It was an historic occasion. I arrived with my cameraman, Bob Chappell, and his first assistant, Eric Zimmerman, within a few days of the 150th anniversary of the fall of Sebastopol on September 8, 1855. The airport at Simferopol — the Crimea’s capital — was clotted with dozens of elderly British tourists arrived on the afternoon flight from Istanbul. For a brief moment I had this fantasy that I would make a movie about people at the end of their lives reaching back into some unknowable past, trying to recover something perhaps unknowable about their own past. I would follow them about. Record their attempts to reconnect with history. [emphasis added]
In one offhand comment made and dismissed, it feels like Errol Morris summed up the entirety of the reason I decided to start making films myself, way back in ought one. Kind of wish he’d done it sooner, but hey.

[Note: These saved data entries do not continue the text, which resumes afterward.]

TiNbWRu (Pmmm), Ti_Nb[0], 32-atom cell, from the pure elements by PET-OMAD-S (machine-learned potential) → formation energy -0.3 eV
MgLaPt2Al2 (P-3m1) by vdW-DF-C09 → density of states within about 0.4 eV of the Fermi level 0.575 states/eV per atom
YScAu₂Ga₂, (11-20)-oriented film, about 9 Å thick, with Hg for the outermost Au by BEEF-vdW → work function 4.6 eV
MgCd₄Se₂Te₃ (Cm) by MACE-MPA-0+D3(BJ) (machine-learned potential) → volume 32 Å³ per atom
Ca₄ZnO₅ (I4) by PBEsol (remark: doubtful) → hole mass (harmonic mean over directions) 2.373 m_e
MgCrGaS4 (Imma), neutral Mg vacancy, 28-atom cell, from the pure elements by r2SCAN+rVV10 → formation energy 5.2 eV
CoNi₄Cu (101) (P4/mmm), 7.2 Å film by PBEsol → mean distance to the nearest neighbour 2.375 Å, distance between the film's outermost nuclei 6.130 Å, shortest distance between two atoms 2.318 Å
TiNbZn₂ (P4/mmm), Hᵢ[0], 32-atom cell, from the pure elements by rMS-RPBEl (remark: doubtful: it includes the strain energy of another functional's geometry) → formation energy -0.1 eV
ordered In₀.₂Al₀.₈Sb (100) (I-4m2), 4.4 Å film by r2SCAN → electron affinity 3.6 eV
WCoNi (C2) by r2SCAN → volume 12 Å³ per atom
Ti₁₀ON (P-1) by HSE12 → computed band gap 0.0 eV
In₄BiP₃ (Imma) by r2SCAN → volume 30 Å³ per atom
Ba5Co5O14 (P-3m1), F substituting for O (site 1 of 3), 1 in 14 by PBEsol → substitution energy -1.8 eV
Ag13In3 (Amm2) by r2SCAN+SOC (remark: doubtful) → density of states within about 0.4 eV of the Fermi level 0.252 states/eV per atom
Zn₂Al₃ (P-3m1) by HSE12 → density of states within about 0.4 eV of the Fermi level 0.300 states/eV per atom
SrNi₄P₂ (001) (P4₂/mnm), 3.5 Å film by vdW-DF-cx (remark: doubtful) → density of states within about 0.2 eV of the Fermi level 0.844 states/eV per atom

There’s blogging about making films, and there’s Blogging About Making Films. Morris’s NYTimes blog account of discovering the circumstances behind Roger Fenton’s iconic 1854 photos of the Crimean War is dense and long and convoluted, and absolutely fantastic. Part two went up last night [Part one has been up a while.]
Of course, this is no random blog brain dump, but I suspect it will be part of the book written with Philip Gourevitch that accompanies his next film, Standard Operating Procedure. If not, it should be.